Catalan president Quim Torra today goes on trial in a Barcelona courtroom. It is the first time ever that an active, sitting president of Catalonia has been tried. Appearing before the Catalan High Court, Torra faces a charge of disobedience for not having removed a banner from the façade of the Catalan government palace in the lead-up to the elections of April 28th this year. The banner read "Free political prisoners and exiles" in both English and Catalan, and also featured a graphic of a yellow ribbon.
The Spanish pubic prosecutor has asked for the president to be banned from holding public office for 20 months and to be fined 30,000 euros.
On March 11th, Spain's central Electoral Commission gave a 48-hour deadline to Torra to remove banners and yellow ribbons from Catalan government-administered buildings, arguing that they violated the necessary institutional neutrality during an electoral period. The president ignored the Commission's order and presented it with a letter explaining why. A week later, the Commission again demanded the removal of all symbols linked to Catalan independence, the political prisoners and exiles, and warned the president of possible criminal liability. Finally, before the Commission sent an order to the Catalan police, the Mossos, to proceed to the withdrawal of the symbols, Torra replaced the offending banner on the Generalitat palace with a similar one on which the yellow ribbon was replaced by a white version of the same symbol, with a red slash across it.
The trial begins at 9am at the courts in Barcelona's Passeig de Lluís Companys. At 8am there will be a rally of support with the presence of the entire Catalan Government, pro-independence groups the ANC, Òmnium, municipal mayors, former president Artur Mas and representatives of the pro-independence parties.
How will the trial proceed?
The trial will begin with prior questions, from both defence and prosecutions - with the far-right political party Vox once again having taken up the option to present its own private prosecution. The defendant, Quim Torra, will then make his declaration. In a previous hearing, president Torra admitted the crime of disobedience, of which he is accused: "Yes, I disobeyed because I follow a higher mandate, from the citizenry, for the defence of human rights." Following Torra's declaration, hearing of witnesses will begin.

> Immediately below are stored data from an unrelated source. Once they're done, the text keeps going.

First-principles data

Formula  Symmetry  System  Functional  Remark  Result
Bi<sub>3</sub>GaAg<sub>3</sub>S<sub>8</sub>  R-3m  neutral Ag interstitial (Ag<sub>i</sub>), 30-site supercell  HSE06  -  density of states within about 0.4 eV of the Fermi energy 0.188 states/eV per atom
V3Co  Pm-3n  -  LDA  -  density of states within about 0.4 eV of the Fermi energy 1.088 states/eV per atom
Ni<sub>4</sub>W  C2/m  -  optB86b-vdW  -  density of states within about 0.4 eV of the Fermi energy 1.003 states/eV per atom
CrV<sub>3</sub>  P4/mmm  Mn on the Cr site (Mn<sub>Cr</sub>), substituted fraction x = 1/8  HISS  -  density of states within about 0.4 eV of the Fermi energy 0.813 states/eV per atom
Ti3Cu3O  Fd-3m  Ge substituting for Cu (12-fold site), 1 in 12  PBEsol  doubtful: the average over energy may be far from the value at the Fermi level itself, and can even change the other way  density of states within about 0.4 eV of the Fermi energy 0.871 states/eV per atom
PdZr<sub>2</sub>Si<sub>2</sub>  Immm  neutral missing Pd atom (v<sub>Pd</sub>), 35-site supercell  HSEsol  -  density of states within about 0.4 eV of the Fermi energy 0.488 states/eV per atom
Ga<sub>4</sub>PdSc  P2<sub>1</sub>/m  Pb on the Ga site (Pb<sub>Ga</sub>) (10-fold site), substituted fraction x = 1/16  r2SCAN+SOC  -  density of states within about 0.4 eV of the Fermi energy 0.302 states/eV per atom
Al<sub>5</sub>RuMo<sub>2</sub>  P4/mmm  Fe on the Ru site (Fe<sub>Ru</sub>), substituted fraction x = 1/4  optB88-vdW  -  density of states within about 0.4 eV of the Fermi energy 0.664 states/eV per atom; spin polarization near the Fermi level -0.77 %; maximum local spin moment 1.936 Bohr magnetons
La4InGe  P21/m  -  r²SCAN  -  density of states within about 0.4 eV of the Fermi energy 1.030 states/eV per atom
Ti6ZnGa  Pm-3  Ge substituting for Ga, 1 in 4  HSE06  -  density of states within about 0.4 eV of the Fermi energy 0.743 states/eV per atom
InAu<sub>5</sub>  R32  Pb on the In site (Pb<sub>In</sub>), substituted fraction x = 1/4  TPSS  doubtful  density of states within about 0.4 eV of the Fermi energy 0.332 states/eV per atom
Pd7ZnAs2Te2  I4/mmm  -  r²SCAN  -  density of states within about 0.4 eV of the Fermi energy 0.387 states/eV per atom
Au<sub>4</sub>NiMg<sub>2</sub>  I4/mmm  -  PBEsol  -  density of states within about 0.4 eV of the Fermi energy 0.312 states/eV per atom
AlMoTiN  P-3m1  O on the N site (O<sub>N</sub>) (next to 6 Mo), substituted fraction x = 1/8  r²SCAN  -  density of states within about 0.4 eV of the Fermi energy 0.501 states/eV per atom
Nb2AuC  R-3m  Cu substituting for Au, 1 in 7  r2SCAN+D3(BJ)-ATM  -  density of states within about 0.4 eV of the Fermi energy 0.498 states/eV per atom
Ti2AlC  R3m  -  r²SCAN  -  density of states within about 0.4 eV of the Fermi energy 0.396 states/eV per atom
Ge<sub>3</sub>Si<sub>2</sub>C  P3m1  neutral Si-on-Ge antisite defect (Si<sub>Ge</sub>) (next to 1 C), 54-site supercell  r2SCAN+rVV10  -  density of states within about 0.4 eV of the Fermi energy 0.094 states/eV per atom
Nb3Co  Pm-3n  -  BEEF-vdW  -  density of states within about 0.4 eV of the Fermi energy 1.082 states/eV per atom; G<sub>Hill</sub> 83.32 GPa; isotropic Young's modulus in the Voigt–Reuss–Hill (VRH) scheme 217.9 GPa; elastic constant C<sub>11</sub> 366.8 GPa; elastic constant C<sub>12</sub> 99.53 GPa; elastic constant C<sub>44</sub> 60.15 GPa
Ni<sub>8</sub>YMg<sub>3</sub>  R3m  Ca on the Mg site (Ca<sub>Mg</sub>) (next to 4 Mg and 12 Ni), substituted fraction x = 1/12  HISS  -  density of states within about 0.4 eV of the Fermi energy 0.519 states/eV per atom
NbWMn4  P-3m1  -  HSE06  -  density of states within about 0.4 eV of the Fermi energy 0.865 states/eV per atom
Ga<sub>7</sub>Ag<sub>2</sub>Sr<sub>3</sub>  C2/m  neutral missing Ag atom (v<sub>Ag</sub>), 36-site supercell  r²SCAN  -  density of states within about 0.4 eV of the Fermi energy 0.374 states/eV per atom
gupeiite (triiron silicide)  -  Sn on the Si site (Sn<sub>Si</sub>), substituted fraction x = 1/8  PBEsol  -  density of states within about 0.4 eV of the Fermi energy 0.898 states/eV per atom; spin polarization near the Fermi level 11.31 %; maximum local spin moment 2.556 Bohr magnetons
BiNb<sub>5</sub>  C2/m  Sb on the Bi site (Sb<sub>Bi</sub>), substituted fraction x = 1/4  HSE12s  -  density of states within about 0.4 eV of the Fermi energy 0.609 states/eV per atom
GaNi<sub>2</sub>S<sub>3</sub>  Cc  -  HSE06  -  density of states within about 0.4 eV of the Fermi energy 0.524 states/eV per atom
[HISS] BaNb2O6 (space group Pbam, #55) (remark: doubtful): mh* (harmonic average over directions) = 1.686 m₀
[PET-OMat-S (machine-learned potential)] orthorhombic PdSi, (100) in-plane biaxial strain of -2.4% (remark: without LO-TO splitting): top zone-centre optical mode = 377 cm^-1
[r²SCAN] BaCdAu2Ga (space group I-4m2): volume per atom = 25 Å³ per atom
[LDA] Ga4AlSb5 (space group Imm2): theoretical band gap Eg = 0.3 eV; vs measured: Al0.2Ga0.8Sb (alloy, F-43m): band gap = 0.94 eV (300 K, cast ingot, p-type 8.6e17 to 2.8e18 cm-3, optical)
[HSE12] Ag2ZnSiO4 (space group Pc, #7), +1% strain along [001], no Poisson relaxation: theoretical lowest direct bandgap = 2.813 eV, elastic strain energy = 0.611 meV/atom, stress along the uniaxial loading direction (positive for tension) = 1.486 GPa
[HSE] ordered RbSi0.5Ge0.5H3 (space group Pm, #6): mass per unit volume = 2.407 g/cm³, mean distance to the closest neighbouring atom = 1.860 Å, a-axis lattice constant = 4.995 Å, lattice parameter c = 7.241 Å, lattice angle β of the conventional cell = 109.5 deg, average distance from Si to its 3 nearest neighbors = 1.540 Å
[vdW-DF2] BaZnAuGa2 (space group Imm2, #44): formation enthalpy = -0.5 eV per atom
[r²SCAN] D022 VPd3: net magnetization = 0.3 μ_B/atom
[HISS+SOC] ZnInGaSnN4 (space group Pm, #6): theoretical band gap Eg = 1.5 eV
[mTASK] ScAs3Se4Te2 (space group Cm): effective mass of electrons = 0.31 m₀
[r²SCAN] ordered Zr0.5Ti0.5Ge (space group P2/m, #10): average nearest-neighbor distance at the 12-coordinate Zr site = 3.007 Å
[OFR2] CoCu3 (space group R-3m) (remark: doubtful: it includes the strain energy of another functional's geometry): formation enthalpy = 0.1 eV per atom
[GGA-PBEsol] wurtzite BP (space group P63mc, #186): isotropic average of the lattice thermal conductivity tensor at room temperature = 433.5 W/(m·K), κL (⊥ c, 300 K) = 461.2 W/(m·K), c-axis lattice thermal conductivity at room temperature = 378.0 W/(m·K), mean phonon thermal conductivity κph at room temperature, excluding phonon-isotope scattering = 472.9 W/(m·K); vs measured: BP (F-43m): thermal conductivity = 350 W/(m K) (300 K), thermal conductivity = 540 W/(m K)
[r²SCAN] AuIn2 (space group I4/mcm) (remark: without LO-TO splitting): top zone-centre optical mode = 145 cm^-1
[GGA-PBEsol] AgCd2GaSe4 (space group I-42m, #121): effective mass of electrons = 0.04 m₀
[PET-OMat-S (machine-learned potential)] titanite-type CaGe2O5 (space group C2/c, #15), -3% strain along [010], no Poisson relaxation: elastic strain energy = 9.457 meV/atom, stress along the uniaxial loading direction (positive for tension) = -8.709 GPa
[GFN1-xTB (tight binding)] GeSiC (space group Imm2, #44), -1.5% uniaxial strain parallel to [100]: volume per atom = 15 Å³ per atom
[rev-vdW-DF2] Nb4ZnGaC2 (space group P-6m2, #187): density of states within about 0.2 eV of the Fermi energy = 0.390 states/eV per atom
[SevenNet-0 (machine-learned potential)] ZnAl3 (space group I4/mmm, #139): Voigt–Reuss–Hill shear modulus = 11.51 GPa, Young's modulus E in the Hill approximation = 32.63 GPa, elastic tensor component C11 = 84.10 GPa, elastic tensor component C12 = 60.06 GPa, elastic tensor component C13 = 55.33 GPa, elastic tensor component C33 = 85.26 GPa
[HSE] ZrRhAl2 (space group P4/mmm, #123) (remark: doubtful: it includes the strain energy of another functional's geometry): formation enthalpy = -0.7 eV per atom
[TM] ZrAl2 (space group P6/mmm): density of states within about 0.4 eV of the Fermi energy = 0.449 states/eV per atom
[HSE] Sc3Ru2Pt (space group P4/mmm, #123): volume per atom = 17 Å³ per atom
[r²SCAN+SOC] W2IrNi (space group Pmm2, #25), +1.5% uniaxial strain parallel to [100]: volume per atom = 14 Å³ per atom
[HSE06+D3(BJ)] SnPtS2Se2 (space group P-3m1): formation enthalpy = -0.5 eV per atom
[PET-OMAD-S (machine-learned potential)] HfCuGa2 (space group P4/mmm, #123): formation enthalpy = -0.4 eV per atom
[GGA-PBEsol] Au6InSn (space group Fm-3m, #225): theoretical band gap Eg = 0.0 eV
[HSE] KLaTi2O6 (space group C2/m, #12): a-axis lattice constant = 11.37 Å, lattice constant b = 5.410 Å, lattice parameter c = 5.885 Å, mass per unit volume = 3.652 g/cm³, mean distance to the closest neighbouring atom = 1.975 Å, lattice angle β of the conventional cell = 111.8 deg
[LDA] CuZn2Ga (space group Pmm2): density of states within about 0.2 eV of the Fermi energy = 0.224 states/eV per atom, mean magnitude of the group velocity on the Fermi surface = 10.01 10⁵ m/s
[HSE03] Hf2CrN (space group R-3m, #166): theoretical band gap Eg = 0.0 eV
[GGA-PBEsol] MnRhTe (space group F-43m, #216): elastic tensor component C12 = 114.3 GPa, elastic tensor component C44 = 33.16 GPa, highest spin magnetic moment among all atomic sites = 3.793 μ_B, VRH Poisson's ratio = 0.400, longitudinal wave speed cL in a polycrystal = 4.399 km s⁻¹, transverse wave speed cT in a polycrystalline solid = 1.797 km s⁻¹
[optB88-vdW] MgLaCu2 (space group Fm-3m, #225), (111) in-plane biaxial strain of +2.4% (remark: doubtful: the result may have an error that comes from the set-up or the analysis; without LO-TO splitting): top zone-centre optical mode = 254 cm^-1
[HSE06+D3] CdI2-type SiS2 (space group P-3m1), +1% uniaxial strain along [11-20], other dimensions held (remark: without LO-TO splitting): top zone-centre optical mode = 590 cm^-1; vs measured: unstrained SiS2 (bulk chain structure of edge-sharing tetrahedra, Ibam): highest zone-centre phonon = 630 cm⁻¹ (Raman)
Computed values

When an atomically thin sheet of Ga2TeSe (space group R3m) (1 monolayer) is calculated with PBEsol+D3 (remark: doubtful), the IP is 5.01 eV. When the (010) face of titanium vanadium oxide TiVO4 (space group Cmmm) (13.2 Å slab) is calculated with vdW-DF2, the density of electronic states g(E) within roughly 0.2 eV on either side of the Fermi level is 0.358 states/eV per atom, the near-EF spin polarization is 100 % and the maximum site-projected spin moment is 1.069 μ_B. We ran vdW-DF-C09 on the intermetallic ZrGa2(010) surface (space group Cmmm) (13.0 Å slab) and found that its computed VBM–CBM gap is 0.00 eV. We ran DFT-PBEsol on an atomically thin sheet of W2S3Se (space group Cm) (2 layers thick) and found that its computed minimum direct band gap is 1.501 eV. When arsenic substituting for oxygen (As_O) in rock-salt MgO (1 of 27 replaced) is calculated with PBE0, the computed widest gap in the density of states around EF is 3.135 eV, the computed gap between the highest occupied and lowest unoccupied levels is 0.000 eV, the total magnetization of the cell is 1 μ_B and the maximum site-projected spin moment is 0.361 μ_B. Experiment gives undoped MgO (magnesia, Fm-3m) a band gap of 7.8 eV. We ran rev-vdW-DF2 on PbGeS3 (space group P2_1/c) and found that its average interlayer spacing is 6.991 Å. We ran DFT-PBE on an atomically thin sheet of indium gallium telluride InGaTe2 (remark: doubtful) and found that its IP is 5.18 eV. We ran DFT (r2SCAN) on the intermetallic Mg5In(10-10) surface (space group P-62m) (19.2 Å slab) and found that its density of electronic states g(E) within roughly 0.2 eV on either side of the Fermi level is 0.422 states/eV per atom. We ran DFT (LDA) on a neutral vacant selenium site (Vac_Se) in orthorhombic SiSe2 (36-site supercell, μ_Si at the Si-rich limit) (remark: doubtful: it includes the strain energy of another functional's geometry) and found that its defect formation enthalpy ΔHf is 1.51 eV. When the zinc-blende MgSe(110) surface (4.2 Å slab) is calculated with vdW-DF, the IP is 6.29 eV. When the (110) surface of WMo2 (space group I4/mmm) (4.4 Å film) is calculated with DFT-PBEsol, the density of electronic states g(E) within roughly 0.2 eV on either side of the Fermi level is 0.969 states/eV per atom. When a neutral vacant gallium site (Vac_Ga) (site 4 of 4) in gallium aluminum nitride Ga2AlN3 (space group Cm) (24-atom cell, chemical potentials of the pure elements) is calculated with MACE-MPA-0 (machine-learned potential), the defect formation enthalpy ΔHf is 6.95 eV. We ran rev-vdW-DF2 on bromine substituting for sulfur (Br_S) in TiSSe (space group P-3m1) (1 of 8 replaced) and found that its energy of substitution is -0.19 eV. When the (100) surface of NiFe (space group Pmmn) (3.8 Å film) is calculated with DFT (r2SCAN), the WF is 3.91 eV. When a neutral indium-on-aluminum antisite (In_Al) (site 5 of 5) in indium gallium aluminum nitride In2GaAl5N8 (space group P3m1) (48-atom cell, chemical potentials of the pure elements) is calculated with DFT-PBE, the defect formation enthalpy ΔHf is 3.04 eV. When intermetallic RuCoGaAl (space group P4mm) is calculated with DFT-PBE, the lowest zone-center optical phonon frequency (negative if imaginary) is 155.3 cm-1. We ran HSE06@PBE on arsenic substituting for sulfur (As_S) in a sheet of Al2SeS (1 of 8 replaced) and found that its computed widest gap in the density of states around EF is 1.352 eV, its computed gap between the highest occupied and lowest unoccupied levels is 0.991 eV, its total magnetization of the cell is 1 μ_B and its maximum site-projected spin moment is 0.194 μ_B. When a neutral titanium-on-zirconium antisite (Ti_Zr) (8-fold site) in hafnium zirconium titanium oxide HfZr2TiO8 (space group I-4) (supercell size: 24 atoms) is calculated with DFT-PBEsol, the mean outward displacement of first-shell atoms from the defect site is -0.065 Å and the maximum host-atom displacement is 0.093 Å. We ran DFT-PBE on the intermetallic RhCoAl2(110) surface (space group P4/mmm) (4.2 Å slab) and found that its surface formation energy is 2.07 J m-2. When a thin (10-10)-oriented layer of La (thickness ≈ 10 Å, Sc substituted for the outermost La) is calculated with DFT-PBEsol, the WF is 3.34 eV. We ran DFT-PBEsol on the (010) face of zirconium titanium silicide ZrTiSi2 (space group Pmn2_1) (13.4 Å slab) and found that its surface formation energy is 2.68 J m-2. We ran DFT (LDA) on the In2AlPSb2(11-20) surface (space group P3m1) (4.4 Å slab) and found that its electron affinity (EA) is 3.90 eV. We ran DFT-PBEsol on a neutral vacant aluminum site (Vac_Al) in α-LiAlO2 (supercell size: 52 atoms) and found that its mean outward displacement of first-shell atoms from the defect site is 0.119 Å and its maximum host-atom displacement is 0.123 Å. We ran DFT-PBEsol on the (11-20) surface of AlGaN2 (space group P3m1) (7.9 Å film) and found that its electron affinity (EA) is 3.61 eV.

{"compound": "VFeB2", "space_group": "Amm2, orthorhombic", "system": "at p = 10 GPa", "method": "SOGGA11", "magnetization M [μ_B/atom]": 0.4}
{"compound": "NiCu3", "space_group": "Cmmm, orthorhombic", "method": "AM05", "E_form [eV/atom]": 0.0}
{"compound": "Mg5Se2STe2", "space_group": "Cm, monoclinic", "method": "r2SCAN meta-GGA", "hole effective mass m_h* harmonically averaged over directions [m₀]": 0.632, "maximum phonon frequency at Γ (simulation cell) [cm^-1]": 342.9, "enthalpy of mixing ΔH_mix from the Imm2 end members Mg5Se3Te2 and Mg5S3Te2 [meV atom⁻¹]": 1.558}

Several Spanish police officers summonsed to appear will take the witness stand, along with former Mossos d'Esquadra head Miquel Esquius. In the afternoon, witnesses will include Ciudadanos party spokesperson Carlos Carrizosa; the delegate of the Spanish government in Catalonia, Teresa Cunillera; JxCat politician Elsa Artadi, who at that time was Catalan government minister and spokesperson; the Catalan ombudsman, Rafel Ribó; and the Catalan interior minister, Miquel Buch.
The trial will end with the final statements by the prosecutions and defence, and the option of a final statement by Quim Torra.